Thursday, October 18, 2012

Culture Shock 10.18.12: 'Atlas Shrugged: Part II' and so will you


"Atlas Shrugged: Part II" is a success on at least one level. It's a marked improvement on "Part I."

With a stronger cast, a more experienced director and a larger budget, it almost couldn't help but be a step up from the first attempt to bring Ayn Rand's epic, 1100-page novel to the screen. Unfortunately, "Atlas Shrugged: Part I" set a low standard to surpass. So while "Part II" is better, that's like saying a SyFy original movie is better than a Lifetime original movie. They're both bad made-for-TV movies, and that's what "Part II" looks like, too.

We're left still waiting for an adaptation that can do justice to the sweep of Rand's tale.

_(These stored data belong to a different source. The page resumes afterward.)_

compound; symmetry; case; functional; calculated VBM–CBM gap [eV]
HKNaP; P3m1, #156; +3% uniaxial deformation along [11-20]; DFT-HSE06; 1.75
Al3As4B2Sb; Cm, #8; -; GW (G₀W₀@r2SCAN); 1.57
C18H8N4O2; C2/m; -2% uniaxial strain along [100]; HSE06+D3(BJ); 2.75
Al3Pt2; P-3m1, #164; +1.2% uniaxial deformation along [0001]; SCAN; 0.00
TiVPtS6; Cm; -3% biaxial strain in the (010) plane, other dimensions held; PBEsol+DMFT; 0.00
LaZn2GeC; Cmcm; +1.6% biaxial strain in the (001) plane, other dimensions held; DFT (LDA); 0.00
Au2GaSn2; Cmc21, #36; -; HSEsol; 0.00
Cu6PbWS8; F-43m; -; DFT-HSE06; 0.77
Ge2In4La2Ni; I4/mmm, #139; -; vdW-DF2; 0.00
MoTe4Ti; P2/m, #10; fixed HfTiTe4 cell; DFT-HSE06; 0.00
Ga3In3PSb5; Pmm2, #25; -1.2% equibiaxial strain in (001); N12-SX; 0.00
B3InN3P; Amm2, #38; at 2 GPa; DFT-HSE06; 0.00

Zn3Al2SeS5 (R3) | HSE06 hybrid DFT | κ<sub>ph</sub> at room temperature along the most thermally conductive direction, from the BTE at the HSE06 level 9.18 W m⁻¹ K⁻¹
spinel CdRh<sub>2</sub>O<sub>4</sub>, temperature: 300 | HSE06 hybrid DFT | κ<sub>ph</sub> at room temperature along the most thermally conductive direction, from the BTE at the HSE06 level 31.64 W m⁻¹ K⁻¹ | average lattice thermal conductivity without isotope scattering at room temperature from the Boltzmann transport equation using HSE06 32.22 W m⁻¹ K⁻¹ | 4ph share of the total scattering rate of heat-carrying phonons at room temperature (HSE06 phonon BTE) 4.0 % | thermal-conductivity-weighted median phonon mean free path at room temperature from HSE06 BTE calculations 149.0 nm | κ<sub>ph</sub>(300 K) along a from HSE06 Boltzmann transport calculations 31.64 W m⁻¹ K⁻¹ | κ<sub>L</sub> along b at room temperature (BTE, HSE06) 31.64 W m⁻¹ K⁻¹
sphalerite ZnTe, temperature: 300 | HSE06 hybrid DFT | κ<sub>ph</sub> at room temperature along the most thermally conductive direction, from the BTE at the HSE06 level 17.26 W m⁻¹ K⁻¹ | average lattice thermal conductivity without isotope scattering at room temperature from the Boltzmann transport equation using HSE06 17.91 W m⁻¹ K⁻¹ | 4ph share of the total scattering rate of heat-carrying phonons at room temperature (HSE06 phonon BTE) 19.5 % | thermal-conductivity-weighted median phonon mean free path at room temperature from HSE06 BTE calculations 344.8 nm | κ<sub>ph</sub>(300 K) along a from HSE06 Boltzmann transport calculations 17.26 W m⁻¹ K⁻¹ | κ<sub>L</sub> along b at room temperature (BTE, HSE06) 17.26 W m⁻¹ K⁻¹; vs experiment: thermal conductivity 0.18 W/(cm K) (cubic, 300 K)
Mg<sub>3</sub>WN<sub>4</sub> (Pmn2<sub>1</sub>, No. 31) | HSE06 hybrid DFT | κ<sub>ph</sub> at room temperature along the most thermally conductive direction, from the BTE at the HSE06 level 39.21 W m⁻¹ K⁻¹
Simulation summary

Formula, System, Method, Remark, C 1s core-level shift relative to the mean binding energy inside defect-free 4H-SiC [eV]
SiO2 on the polar faces of 4H-SiC, C atom (bonded to 4 Si at 1.78 to 1.87 Å; 2.7 Å from the defect's centre; 1.6 Å into the 4H-SiC from the interface at the Si face (0001) of 4H-SiC) at interstitial H (charge -1; 0.6 Å into the amorphous SiO2 from the interface at the Si face (0001) of 4H-SiC) in a stack, r2SCAN ΔSCF on HSE06 geometries, atoms' shifts narrowly missed their lab check; one small model of the interface, -1.27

Picking up where the second third of Rand's novel starts, our heroes, Dagny Taggart and Henry Rearden — now played by Samantha Mathis and Jason Beghe — have thwarted both the government and their jealous, bailout-seeking competitors. Together, Dagny and Henry have opened the John Galt Line, the latest addition to the Taggart rail service, made with rails of light, durable Rearden Metal. They've also discovered, in an abandoned auto plant, an engine that promises access to near limitless energy, if they can find anyone who can figure out how it works.

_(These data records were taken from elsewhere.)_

Ca$_{3}$SiO$_{4}$Br$_{2}$ in No. 2 was studied in DFT-PBEsol, where its cell volume per atom equals 17.5 A^3/atom. FeY$_{8}$Sb$_{3}$Se$_{4}$ in No. 166 was studied in SevenNet-l3i5 (machine-learned potential), where its cell volume per atom equals 27.0 A^3/atom. Within HSE03, Al$_{8}$Ag$_{7}$Ni in No. 221 is found to have a cell volume per atom of 16.0 A^3/atom. Within PET-OMAD-S (machine-learned potential), Au$_{4}$HfSc in No. 123 is found to have a cell volume per atom of 17.9 A^3/atom. InScSe$_{3}$ in No. 36 was studied in HSE06+D3, where its cell volume per atom equals 25.8 A^3/atom. Zn$_{4}$Cu$_{2}$Mg in No. 166 was studied in r2SCAN+D3(BJ)-ATM, where its cell volume per atom equals 13.6 A^3/atom. LiNbIrAl in F-43m was studied in DFT-PBEsol, where its cell volume per atom equals 14.3 A^3/atom. rock-salt SrS in Fm-3m was studied in DFT-HSE06, where its cell volume per atom equals 27.5 A^3/atom. Experiment gives it a volume of 27.26 Å³/atom (diffraction). ScYGe$_{4}$ in No. 13 was studied in DFT-HSE06, where its cell volume per atom equals 20.7 A^3/atom. Within DFT-r2SCAN, Zn$_{3}$SnS$_{4}$ in No. 215 is found to have a cell volume per atom of 22.7 A^3/atom. Within PET-OMat-S+D3(BJ) (machine-learned potential), Bi$_{5}$As$_{3}$Te$_{6}$ in No. 6 is found to have a cell volume per atom of 30.5 A^3/atom. Rb<sub>3</sub>KC<sub>4</sub>O<sub>4</sub> in Amm2 was studied in DFT-HSE06, where its cell volume per atom equals 18.5 A^3/atom. BaSr2TiAl2O9 in P-3m1 was studied in DFT-r2SCAN, where its cell volume per atom equals 11.6 A^3/atom. Within DFT-HSE06, Al$_{4}$GaP$_{2}$Sb$_{3}$ in No. 8 is found to have a cell volume per atom of 25.3 A^3/atom. BaY2Ag3 in P4/mmm was studied in DFT-r2SCAN, where its cell volume per atom equals 26.6 A^3/atom. BiSc$_{2}$Y$_{2}$Te$_{3}$ in No. 65 was studied in PET-MAD-S 1.6 (machine-learned potential), where its cell volume per atom equals 28.0 A^3/atom.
Compound; Symmetry; System; Method; Remark; Result
CaIn2SnN4; Pmn21; -; DD-r2SCANH with spin-orbit coupling; -; calculated energy gap 1.78 eV
cubic TmPt4In; F-43m, no. 216; compare: mixture; BEEF-vdW; -; "energy of formation ΔEf at the BEEF-vdW level -0.762 eV atom⁻¹; BEEF-vdW ensemble standard deviation of the formation energy 0.083 eV atom⁻¹; ensemble spread of the energy of decomposition into competing phases 74 meV atom⁻¹; ensemble fraction with E < E(competing-phase mixture) 6 %"
orthorhombic TlCo3O6(001) surface; Cmcm, no. 63; spin-unpolarized; DFT-r2SCAN; may be polar; surface energy per unit area 0.50 J m⁻²
monoclinic PbAl2O4; Cm, no. 8; -; DFT-r2SCAN; without LO-TO splitting; highest optical phonon frequency at Γ 899 cm-1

HSE06 run on Cd2Hg2STe3 in R3m, (11-20) surface, 11.2 Å film finished: calculated smallest direct gap = 1.334 eV
HSE06 run on monoclinic HKO in #14, (010) slab, thickness t = 5.9 Å finished: calculated smallest direct gap = 4.250 eV
HSE06 run on monoclinic Ba2Cu2HfS5 in #12, (010) slab, thickness t = 7.8 Å finished: calculated smallest direct gap = 2.325 eV
HSE06 run on rhombohedral MgPb3S4 in #166 finished: calculated smallest direct gap = 1.221 eV
WC run on trigonal BeHgMgS3 in #156, (11-20) slab, thickness t = 7.7 Å finished: calculated smallest direct gap = 1.913 eV
HISS run on orthorhombic AgSScSe2Sr in #63, (110) slab, thickness t = 11.5 Å finished: calculated smallest direct gap = 2.791 eV
HSE12s run on SbAlTe3 in P21/m, (010) surface, 6.1 Å film finished: calculated smallest direct gap = 1.406 eV
GW (G0W0@r²SCAN) run on tetragonal bismuth oxide bromide, 2D sheet, 2-layer stack finished: calculated smallest direct gap = 4.420 eV; vs expt.: bulk BiOBr (P4/nmm): smallest direct gap 3.0 eV (293 K, optical absorption)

That's the hard part, because the very sort of talented, creative people who might be able to unlock the secrets of the mystery motor are disappearing one by one, abandoning everything they worked years to build.

This is the second of three acts, and the situation is about to deteriorate, and fast.

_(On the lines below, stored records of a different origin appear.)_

With r2SCAN, we obtain for CoIr2Ge4 in C2/m, monoclinic a B_0 of 136 GPa.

First-principles data

Br₅I₃V₄ (Cm, #8); DFT-LDA (remark: not the ground state); magnetic moment 1.00 μB/atom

First-principles data

PBE+D4 predicts that Rb2CuSbBr6 (P-3m1) has a V/N of 32.3 A^3/atom.
PBE predicts that CdZnSSe (Pmm2) (+1.6% uniaxial strain along [001]) has a V/N of 24.8 A^3/atom.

Simulation summary

[HSE06@PBE] monoclinic aluminum niobate [No. 12], +2.4% uniaxial strain along [100]: calculated E_gap = 5.6 eV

Computed values

Within B3LYP-D4/C-PCM with 12 explicit outer waters, [In(C5H7O2)(OH)(H2O)3]⁺ dissolved in water (octahedral, singlet, ligand bound by 2 carbonyl O; ligand, in any protonation state: acetylacetonate) is found to have a mean bond length from In to the ligand's carbonyl O of 2.174 Å, a mean bond length from In to hydroxide of 2.085 Å, a mean bond length from In to water of 2.238 Å, a number of hydrogen bonds donated to the outer waters of 6 and a number of hydrogen bonds accepted from the outer waters of 5. Within B3LYP-D4/C-PCM with 12 explicit outer waters, [In(C2H4NO2)(H2O)4]2+ (solvent: water) (octahedral, singlet, ligand bound by 1 O on N and 1 carbonyl O, protonated at amide N; ligand, in any protonation state: acetohydroxamate) is found to have a mean bond length from In to the ligand's carbonyl O of 2.189 Å, a mean bond length from In to the ligand's O on N of 2.193 Å, a mean bond length from In to water of 2.196 Å, a number of hydrogen bonds donated to the outer waters of 9 and a number of hydrogen bonds accepted from the outer waters of 2.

Energy prices are soaring, making travel by car and plane too expensive for all but the very rich, which is why trains have re-emerged as a vital mode of transport. And as the economy crumbles, businesses rush to the government seeking favors, while the government, led by Head of State Thompson (Ray Wise), passes more edicts and restrictions each day. The same government science board that once said Rearden's metal was dangerous now says it's a vital resource that must be shared equally among all who want it.

It's an America where getting ahead in business, in art, in anything has become more a matter of political pull than achievement.

One thing "Atlas Shrugged: Part II" does surprisingly well is bring viewers up to speed with a minimum of plot exposition. You don't need to have seen "Part I" to know what's going on. But Rand's own exposition — especially her characters' lengthy speeches — is the film's undoing. Everything stops cold during the repetitive scenes where characters complain about the government or taxes or their spineless rivals. We get the point.

I'm a fan of the book, but even I admit its speech-making can go too far. And what barely works in the novel is a disaster in the movie. Only Esai Morales as the underused Francisco d'Anconia comes close to pulling it off.

Samantha Mathis as Dagny Taggart appears in a
scene from "Atlas Shrugged: Part II," the second
film in a planned trilogy adapting Ayn Rand's novel.
An airplane chase that opens and closes the film is its most thrilling set piece, despite the shoddy special effects. It's the one time the film truly embraces the pulp-fiction sensibility that runs through and ultimately drives Rand's book.

The way to approach "Atlas Shrugged" the novel is to recognize that it's essentially a pulp-magazine sci-fi story — complete with sci-fi tropes like a cloaking device and a motor that runs on ambient static electricity — presented as a talky, philosophical Russian epic. Films are primarily a visual medium, so to make "Atlas Shrugged" work as a movie, it has to be more pulp and less talk.

If the producers make "Part III," maybe they'll finally get the formula right. But with two box-office duds in a row, "Part III" seems unlikely. So far, the only ones doing much shrugging are the audience.